BTW, for my work to allocate vCPUs on demand, I plan to replace the boot_state field with a couple of VM-wide cpusets since legacy binaries against the new kernel on that branch may not have instantiated the vlapics yet when these are sent. One set for vCPUs in the BS_INIT state, and a second set for vCPUs in the BS_SIPI state. It also means that we can replace the loop in the ipi_exit case below with a CPU_AND for example.

sys/amd64/vmm/io/vlapic.c
1141

This should only happen on broken guests. Especially due to vlapic_is_icr_valid the only way to send an INIT to yourself is by sending an INIT with DESTFLD set to yourself which is strange.

Sending an INIT to yourself shouldn't crash vmm or bhyve. So, I'm not sure if it's worth to add some quirks without any use case yet.

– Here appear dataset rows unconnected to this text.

["P", 0.436, 0.3155, 0.7348], ["O", 0.0474, 0.077, 0.8697], ["Si", 0.1423, 0.4595, 0.8859], ["Si", 0.1685, 0.8483, 0.6652], ["O", 0.1562, 0.1936, 0.9211], ["O", 0.8265, 0.1849, 0.6316], ["O", 0.02, 0.031, 0.6279], ["Si", 0.6294, 0.1169, 0.8907], ["O", 0.4434, 0.1284, 0.8367], ["O", 0.9243, 0.6126, 0.8684], ["Si", 0.7712, 0.7848, 0.8149], ["Si", 0.5856, 0.8977, 0.8473], ["Si", 0.3535, 0.0723, 0.8662], ["O", 0.6625, 0.8717, 0.9635], ["O", 0.1653, 0.8514, 0.63], ["O", 0.0151, 0.4373, 0.8648], ["O", 0.2488, 0.0297, 0.7321], ["O", 0.5169, 0.5048, 0.6273], ["O", 0.8231, 0.6596, 0.9664], ["O", 0.8858, 0.4967, 0.8188], ["O", 0.8076, 0.6476, 0.6288], ["O", 0.1651, 0.5132, 0.6749], ["O", 0.3611, 0.6922, 0.6287], ["O", 0.0118, 0.4952, 0.9671], ["Si", 0.0419, 0.184, 0.6994], ["O", 0.1594, 0.6639, 0.8333], ["Si", 0.3136, 0.6926, 0.8204], ["O", 0.5004, 0.0173, 0.7225], ["O", 0.1508, 0.8175, 0.9665], ["Si", 0.8036, 0.2143, 0.666], ["Si", 0.1639, 0.0879, 0.9443], ["O", 0.1867, 0.3458, 0.8754], ["Si", 0.2308, 0.268, 0.7868], ["O", 0.1662, 0.3216, 0.6265], ["P", 0.164, 0.8163, 0.9324], ["Si", 0.7562, 0.5, 0.8013], ["Si", 0.1859, 0.206, 0.8863], ["Si", 0.6899, 0.5197, 0.9496], ["O", 0.1577, 0.357, 0.7935], ["O", 0.0209, 0.0147, 0.9652], ["O", 0.0675, 0.6045, 0.7554], ["Si", 0.0305, 0.5237, 0.6625], ["O", 0.523, 0.8583, 0.676], ["O", 0.503, 0.9745, 0.6274], ["O", 0.1196, 0.0874, 0.7879], ["O", 0.6788, 0.3718, 0.964], ["O", 0.6722, 0.0541, 0.8618], ["O", 0.625, 0.3371, 0.8008], ["P", 0.6598, 0.0083, 0.9511], ["Si", 0.5059, 0.4727, 0.696], ["O", 0.9858, 0.7913, 0.7329], ["O", 0.6475, 0.8308, 0.628], ["Si", 0.6598, 0.5075, 0.6409], ["O", 0.1547, 0.3471, 0.9667], ["O", 0.5397, 0.5117, 0.9628], ["Si", 0.1616, 0.1779, 0.6402], ["O", 0.3069, 0.6616, 0.7866], ["O", 0.8891, 0.1558, 0.6862], ["O", 0.5437, 0.7817, 0.8738], ["O", 0.4512, 0.0388, 0.888], ["O", 0.335, 0.9351, 0.676], ["Si", 0.9971, 0.5522, 0.8453], ["O", 0.1841, 0.9335, 0.8615], ["Si", 0.4981, 0.9907, 0.6885], ["O", 0.4123, 0.0685, 0.7826], ["O", 0.642, 0.5158, 0.6754], ["O", 0.2946, 0.6123, 0.8843], ["Si", 0.3889, 0.0247, 0.7473]]}, "structure_after_r2scan": {"lattice_angstrom": [[9.228, 5.328, 0.0], [-9.228, 5.328, 0.0], [0.0, 0.0, 46.201]], "sites_fractional": [["Si", 0.0043, 0.5032, 0.593], ["Si", 0.1672, 0.8367, 0.5947], ["Si", 0.0007, 0.0036, 0.5926], ["Si", 0.1657, 0.3331, 0.5916], ["Si", 0.3365, 0.6706, 0.5928], ["Si", 0.331, 0.1688, 0.5928], ["Si", 0.5, 0.5012, 0.592], ["Si", 0.6658, 0.8332, 0.5921], ["Si", 0.5006, 0.9978, 0.5925], ["Si", 0.6658, 0.3368, 0.5932], ["Si", 0.8317, 0.6661, 0.5931], ["Si", 0.8322, 0.1706, 0.5958], ["C", 0.1693, 0.6713, 0.5801], ["C", 0.334, 0.0019, 0.5806], ["C", 0.1663, 0.1673, 0.5777], ["C", 0.3331, 0.5018, 0.5799], ["C", 0.5009, 0.8338, 0.5777], ["C", 0.4987, 0.3335, 0.5791], ["C", 0.6674, 0.6681, 0.5788], ["C", 0.8328, 0.0033, 0.5808], ["C", 0.6664, 0.1692, 0.5809], ["C", 0.8355, 0.5012, 0.5797], ["C", 0.9992, 0.834, 0.5808], ["C", 0.9985, 0.3338, 0.58], ["Si", 0.1674, 0.668, 0.539], ["Si", 0.3333, 0.0001, 0.5392], ["Si", 0.1666, 0.1666, 0.538], ["Si", 0.3335, 0.5005, 0.5387], ["Si", 0.4999, 0.8331, 0.538], ["Si", 0.4995, 0.3328, 0.5386], ["Si", 0.6668, 0.667, 0.5384], ["Si", 0.8332, 0.0011, 0.5392], ["Si", 0.6669, 0.1673, 0.5393], ["Si", 0.8338, 0.5001, 0.5389], ["Si", 0.9997, 0.8331, 0.5392], ["Si", 0.999, 0.3327, 0.539], ["C", 0.1667, 0.5, 0.5252], ["C", 0.3333, 0.8333, 0.5252], ["C", 0.1667, 1.0, 0.5252], ["C", 0.3333, 0.3333, 0.5252], ["C", 0.5, 0.6667, 0.5252], ["C", 0.5, 0.1667, 0.5252], ["C", 0.6667, 0.5, 0.5252], ["C", 0.8333, 0.8333, 0.5252], ["C", 0.6667, 1.0, 0.5252], ["C", 0.8333, 0.3333, 0.5252], ["C", 0.0, 0.6667, 0.5252], ["C", 0.0, 0.1667, 0.5252], ["Si", 0.1667, 0.5, 0.4842], ["Si", 0.3333, 0.8333, 0.4842], ["Si", 0.1667, 1.0, 0.4842], ["Si", 0.3333, 0.3333, 0.4842], ["Si", 0.5, 0.6667, 0.4842], ["Si", 0.5, 0.1667, 0.4842], ["Si", 0.6667, 0.5, 0.4842], ["Si", 0.8333, 0.8333, 0.4842], ["Si", 0.6667, 1.0, 0.4842], ["Si", 0.8333, 0.3333, 0.4842], ["Si", 0.0, 0.6667, 0.4842], ["Si", 0.0, 0.1667, 0.4842], ["C", 0.1667, 0.6667, 0.4705], ["C", 0.3333, 0.0, 0.4705], ["C", 0.1667, 0.1667, 0.4705], ["C", 0.3333, 0.5, 0.4705], ["C", 0.5, 0.8333, 0.4705], ["C", 0.5, 0.3333, 0.4705], ["C", 0.6667, 0.6667, 0.4705], ["C", 0.8333, 0.0, 0.4705], ["C", 0.6667, 0.1667, 0.4705], ["C", 0.8333, 0.5, 0.4705], ["C", 0.0, 0.8333, 0.4705], ["C", 0.0, 0.3333, 0.4705], ["Si", 0.1667, 0.6667, 0.4297], ["Si", 0.3333, 0.0, 0.4297], ["Si", 0.1667, 0.1667, 0.4297], ["Si", 0.3333, 0.5, 0.4297], ["Si", 0.5, 0.8333, 0.4297], ["Si", 0.5, 0.3333, 0.4297], ["Si", 0.6667, 0.6667, 0.4297], ["Si", 0.8333, 0.0, 0.4297], ["Si", 0.6667, 0.1667, 0.4297], ["Si", 0.8333, 0.5, 0.4297], ["Si", 0.0, 0.8333, 0.4297], ["Si", 0.0, 0.3333, 0.4297], ["C", 1.0, 0.5, 0.4162], ["C", 0.1667, 0.8333, 0.4162], ["C", 0.0, 0.0, 0.4162], ["C", 0.1667, 0.3333, 0.4162], ["C", 0.3333, 0.6667, 0.4162], ["C", 0.3333, 0.1667, 0.4162], ["C", 0.5, 0.5, 0.4162], ["C", 0.6667, 0.8333, 0.4162], ["C", 0.5, 1.0, 0.4162], ["C", 0.6667, 0.3333, 0.4162], ["C", 0.8333, 0.6667, 0.4162], ["C", 0.8333, 0.1667, 0.4162], ["Si", 1.0, 0.5, 0.3752], ["Si", 0.1667, 0.8333, 0.3752], ["Si", 0.0, 0.0, 0.3752], ["Si", 0.1667, 0.3333, 0.3752], ["Si", 0.3333, 0.6667, 0.3752], ["Si", 0.3333, 0.1667, 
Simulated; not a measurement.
{"formula": "AgAlSnTe4", "space_group": "I-4", "property": "infrared spectrum", "method": {"name": "r²SCAN+rVV10, from the harmonic vibrations at Γ and the Born charges, with the response to a field in r²SCAN", "program": "dft", "known_error": "In our tests of r²SCAN on 200 measured infrared and Raman lines of 41 crystals, half of the frequencies were within 1.6% and nine in ten within 7%, soft ones worst, but no intensity was compared with a measurement."}, "notes": ["By symmetry, the optical modes are 3A, seen in Raman spectra alone; and 5B + 5E, seen in both Raman and infrared spectra.", "Only a few kinds of bond are examined in naming a mode's motion, so it may also stretch others.", "The lines are at their harmonic, transverse frequencies. Stability away from Γ wasn't calculated. Intensities are areas, averaged over directions and for a mole of the formula as it's written. A relative one has the largest as 100, and is null where symmetry forbids the line. Brackets give the direction of the field that is absorbed. Only the main shares of the kinetic energy are given.", "The values leave out spin–orbit coupling.", "The remaining notes are on the crystal's structure and ground state.", "r²SCAN+rVV10 puts Cu's and Ag's filled d levels too high, so such a compound's gap is typically 0.6 to 1.1 eV too narrow, and can close.", "With spin–orbit coupling a gap in r²SCAN+rVV10 is usually too narrow, so it needn't be nearer the real one than the gap without."], "values": {"infrared_active_lines": 10, "strongest_line_cm-1": 315, "its_intensity_km_per_mol": 510, "total_intensity_km_per_mol": 1153, "highest_polar_longitudinal_frequency_cm-1": 324, "lines": [{"frequency_cm-1": 43, "symmetry": "E (⊥ c)", "relative_intensity": 1, "raman_active": true, "kinetic_energy": "Te 62%, Ag 33%"}, {"frequency_cm-1": 58, "symmetry": "B (∥ c)", "relative_intensity": 2, "raman_active": true, "kinetic_energy": "Ag 40%, Te 37%, Sn 21%"}, {"frequency_cm-1": 68, "symmetry": "E (⊥ c)", "relative_intensity": 2, "raman_active": true, "kinetic_energy": "Te 61%, Sn 25%"}, {"frequency_cm-1": 94, "symmetry": "B (∥ c)", "relative_intensity": 0, "raman_active": true, "kinetic_energy": "Te 89%"}, {"frequency_cm-1": 97, "symmetry": "A", "relative_intensity": null, "raman_active": true, "kinetic_energy": "Te 100%"}, {"frequency_cm-1": 121, "symmetry": "E (⊥ c)", "relative_intensity": 8, "raman_active": true, "kinetic_energy": "Te 55%, Ag 43%"}, {"frequency_cm-1": 126, "symmetry": "A", "relative_intensity": null, "raman_active": true, "kinetic_energy": "Te 100%"}, {"frequency_cm-1": 129, "symmetry": "B (∥ c)", "relative_intensity": 13, "raman_active": true, "kinetic_energy": "Te 50%, Ag 43%"}, {"frequency_cm-1": 141, "symmetry": "A", "relative_intensity": null, "raman_active": true, "kinetic_energy": "Te 100%"}, {"frequency_cm-1": 180, "symmetry": "E (⊥ c)", "relative_intensity": 34, "raman_active": true, "kinetic_energy": "Sn 55%, Te 45%", "motion": "stretches Sn–Te"}, {"frequency_cm-1": 192, "symmetry": "B (∥ c)", "relative_intensity": 21, "raman_active": true, "kinetic_energy": "Sn 53%, Te 46%", "motion": "stretches Sn–Te"}, {"frequency_cm-1": 260, "symmetry": "B (∥ c)", "relative_intensity": 45, "raman_active": true, "kinetic_energy": "Al 87%", "motion": "stretches Al–Te"}, {"frequency_cm-1": 315, "symmetry": "E (⊥ c)", "relative_intensity": 100, "raman_active": true, "kinetic_energy": "Al 89%", "motion": "stretches Al–Te"}]}, "structure": {"cell": {"a": 6.252, "c": 11.812}, "sites": [["Ag", "2a", 0, 0, 0], ["Al", "2c", 0, 0.5, 0.25], ["Sn", "2b", 0, 0, 0.5], ["Te", "8g", 0.2382, 0.2608, 0.6424]], "relaxed_in": "r²SCAN+rVV10", "starting_structure": "a calculated one, made by putting other elements into a structure from the Materials Project or the Crystallography Open Database and relaxing it with the learned potential PET-OMat"}, "ground_state": {"method": "r²SCAN+rVV10", "program": "dft", "energy_above_hull_meV_per_atom": 8, "magnetic_order": "none"}, "notes_on_the_results": {"notes": ["The Born charges, as means over directions and each element's atoms, are 1.02 for Ag, 2.42 for Al, 2.76 for Sn and −1.55 for Te. A line's dipole needn't follow from the mean Born charges, since their principal values run from −2.25 to −0.70 for Te."]}, "run_times": {"this_property": ["r²SCAN+rVV10 finite-difference Γ-point phonons with their ground state (7 atoms, 5×5×5 k-mesh): 68 s on 16 vCPUs (AMD EPYC).", "r²SCAN DFPT permittivity and Born charges with their ground state (7 atoms, 5×5×5 k-mesh, 7×7×7 k-mesh for the density and further k-points of its own for the field's response): 50 s on 16 vCPUs (AMD EPYC).", "Together these used 31 vCPU-minutes."]}}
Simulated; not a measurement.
{"material": "monolayer arsenene on Ir(110)", "family": "contacts to monolayer semiconductors", "design": {"channel": "arsenene", "contact": "Ir", "face": "(110)"}, "system": "monolayer arsenene on Ir(110)", "channel": "arsenene", "contact": "Ir", "contact_structure": "fcc", "contact_face": "(110)", "method": "One unstrained sheet on a slab of the contact, relaxed in r²SCAN+rVV10 by our DFT code, with 0.1 eV of Gaussian smearing, from a structure that the learned potential PET-MAD had chosen and relaxed. The free sheet's HSE06 band edges, with spin–orbit shifts from r²SCAN in VASP, are placed by the electrostatic potential at the sheet's innermost atoms. The values are the cells' weighted mean.", "check_against_measurements": {"summary": "Against published spectra of 18 monolayers on clean conductors (such as those of Bruix et al.), hole barriers were 0.20 eV off (root mean square, and 0.64 at worst), and the change from one channel to another 0.13 eV off, while three monolayer transistors' electron barriers (Xing et al. and Liu et al.) were 0.16 to 0.63 eV under the calculated ones. The change from one contact to another is much less sure: in those spectra it was 0.23 eV off, no better than predicting no change (0.20), and in devices, mostly of thicker flakes that were calculated as one sheet, it was 0.34 eV off against 0.42, a gain that rests on one laboratory's series, with only 5 of 14 large calculated changes measured at half their size or more. One more measured contact gave no result, as its relaxation didn't settle. A later comparison, with one spectrum each of MoSSe, WSSe, PtTe₂, phosphorene, arsenene and PbI₂ (such as that of Sakano et al.), was worse: their hole barriers were 0.38 eV off (0.73 for phosphorene), and a change of channel 0.41 eV, against 0.73 for predicting none. Beyond those, only the dichalcogenides of Mo and W, PtSe₂, InSe and GaSe were compared. The other properties, the metallic compounds and most of the other contacts weren't.", "properties": {"electron barrier": {"bar": "missed, with an error of 0.23 eV in a change of contact in spectra, against 0.20 for predicting no change, though it met the bar in devices and, over all the spectra, for a change of channel", "least_change_taken_as_resolved": "0.45 eV"}, "hole barrier": {"bar": "missed, with an error of 0.23 eV in a change of contact in spectra, against 0.20 for predicting no change, though it met the bar in devices and, over all the spectra, for a change of channel", "least_change_taken_as_resolved": "0.45 eV"}}, "failed": {"a barrier's change between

Nevertheless, the change would be ok from my side.

corvink added inline comments.
sys/amd64/vmm/io/vlapic.c
1145

The check for SIPI to yourself is done some lines lower after vm_apicid2vcpuid. Or are there any other reasons to do it early on the dest field?

This revision is now accepted and ready to land.Oct 25 2022, 5:38 AM
sys/amd64/vmm/io/vlapic.c
1141

Yes, I'm specifically worried about either broken or malicious guests possibly triggering a local DOS on the host if that causes the vCPU thread to just spin forever.

1145

Oh yes, that's a leftover. I had moved the check below while working on this and had not removed it from here.

This revision was automatically updated to reflect the committed changes.